# What you need to do
How many of the lines below include "PBEsol"? Give the number and no other words.

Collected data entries
Relaxed structures: NbW4Mo2

Films of NbW4Mo2 were cut with (010) or (100) faces. Each has the bulk's composition, and bare surfaces. Indices refer to the conventional cell of the ordered crystal (Fmm2). The in-plane lattice was held at the bulk's, and all atoms relaxed.

NbW4Mo2 (Fmm2), relaxed in PBEsol:
{"group": "Fmm2", "cell": {"a": 3.157, "b": 4.472, "c": 31.349}, "sites": [["Mo", "4a", 0, 0, 0.5693], ["Mo", "4a", 0, 0, 0.8575], ["Nb", "4a", 0, 0, 0.1425], ["W", "4a", 0, 0, 0.287], ["W", "4a", 0, 0, 0.4283], ["W", "4a", 0, 0, 0.7163], ["W", "4a", 0, 0, 0.9992]]}

The (010) surface of NbW4Mo2 (Fmm2), 8.9 Å film, relaxed in r2SCAN:
28
Lattice="15.8416 -0.0007 0 -0.3183 3.1603 0 0 0 19.7082" pbc="T T F"
Nb 11.194 1.127 6.404
W 2.23 0.225 6.582
W 6.706 0.675 6.568
W -0.128 1.583 6.569
Mo 4.316 2.031 6.591
W 8.728 2.475 6.564
Mo 13.359 2.942 6.571
W 0.015 0.001 8.732
Mo 4.478 0.451 8.724
W 8.922 0.899 8.719
Mo 13.483 1.358 8.714
W 2.084 1.806 8.733
W 6.541 2.255 8.734
Nb 11.053 2.709 8.7
W 2.243 0.226 10.975
W 6.7 0.675 10.975
Nb 11.212 1.129 11.008
W -0.145 1.582 10.976
Mo 4.319 2.031 10.984
W 8.763 2.479 10.989
Mo 13.323 2.938 10.994
W 0.031 0.003 13.139
Mo 4.476 0.451 13.117
W 8.887 0.895 13.144
Mo 13.518 1.361 13.137
W 2.071 1.805 13.127
W 6.547 2.256 13.14
Nb 11.034 2.708 13.305

The (010) surface of NbW4Mo2 (Fmm2), 8.9 Å film, relaxed in PBEsol:
28
Lattice="15.7536 -0.0001 0 -0.3164 3.1415 0 0 0 19.7082" pbc="T T F"
Nb 11.137 1.122 6.441
W 2.22 0.224 6.596
W 6.668 0.672 6.583
W -0.132 1.573 6.582
Mo 4.292 2.019 6.612
W 8.685 2.461 6.581
Mo 13.28 2.924 6.597
W 0.012 0.001 8.738
Mo 4.453 0.448 8.736
W 8.877 0.894 8.729
Mo 13.404 1.35 8.727
W 2.073 1.796 8.741
W 6.503 2.242 8.74
Nb 10.993 2.694 8.712
W 2.232 0.225 10.967
W 6.662 0.671 10.968
Nb 11.151 1.123 10.996
W -0.146 1.572 10.97
Mo 4.294 2.019 10.972
W 8.718 2.465 10.98
Mo 13.246 2.921 10.982
W 0.027 0.003 13.127
Mo 4.45 0.448 13.097
W 8.844 0.891 13.127
Mo 13.438 1.353 13.112
W 2.061 1.794 13.112
W 6.51 2.242 13.125
Nb 10.978 2.692 13.267

The (100) surface of NbW4Mo2 (Fmm2), 7.9 Å film, relaxed in r2SCAN:
35
Lattice="4.4973 0 0 -2.2486 15.7618 0 0 0 19.3149" pbc="T T F"
Nb 0 11.494 6.484
W 2.249 0.304 6.597
W 0 1.972 6.598
Mo 2.249 4.472 6.621
W 0 6.995 6.618
W 2.249 8.643 6.612
Mo 2.249 13.395 6.624
Mo 0 4.483 8.002
Nb 2.249 11.278 8.013
Mo 0 13.593 8.036
W 2.249 2.32 8.084
W 2.249 6.645 8.087
W 0 9.003 8.075
W 2.249 15.754 8.089
W 2.249 0.022 9.657
W 0 2.255 9.657
Mo 2.249 4.48 9.657
W 0 6.721 9.657
W 2.249 8.936 9.657
Nb 0 11.32 9.657
Mo 2.249 13.515 9.657
W 2.249 2.32 11.231
W 2.249 6.645 11.228
W 0 9.003 11.24
W 2.249 15.754 11.225
Mo 0 4.483 11.313
Nb 2.249 11.278 11.302
Mo 0 13.593 11.279
W 2.249 0.304 12.718
W 0 1.972 12.717
Mo 2.249 4.472 12.694
W 0 6.995 12.696
W 2.249 8.643 12.702
Mo 2.249 13.395 12.691
Nb 0 11.494 12.831

The (100) surface of NbW4Mo2 (Fmm2), 7.9 Å film, relaxed in PBEsol:
35
Lattice="4.4721 0 0 -2.236 15.6743 0 0 0 19.3149" pbc="T T F"
Nb 0 11.289 6.528
W 2.236 0.298 6.609
W 0 1.967 6.615
Mo 2.236 4.461 6.648
W 0 6.948 6.625
W 2.236 8.605 6.618
Mo 2.236 13.437 6.672
Mo 0 4.461 8.009
Nb 2.236 11.217 8.017
Mo 0 13.499 8.017
W 2.236 2.312 8.094
W 2.236 6.614 8.098
W 0 8.972 8.078
W 2.236 15.645 8.099
W 2.236 0.002 9.657
W 0 2.25 9.657
Mo 2.236 4.465 9.657
W 0 6.694 9.657
W 2.236 8.904 9.657
Nb 0 11.264 9.657
Mo 2.236 13.434 9.657
W 2.236 2.312 11.221
W 2.236 6.614 11.217
W 0 8.972 11.237
W 2.236 15.645 11.215
Mo 0 4.461 11.306
Nb 2.236 11.217 11.298
Mo 0 13.499 11.298
Mo 2.236 13.437 12.642
W 2.236 0.298 12.706
W 0 1.967 12.7
Mo 2.236 4.461 12.667
W 0 6.948 12.69
W 2.236 8.605 12.697
Nb 0 11.289 12.787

# Solution to this problem
3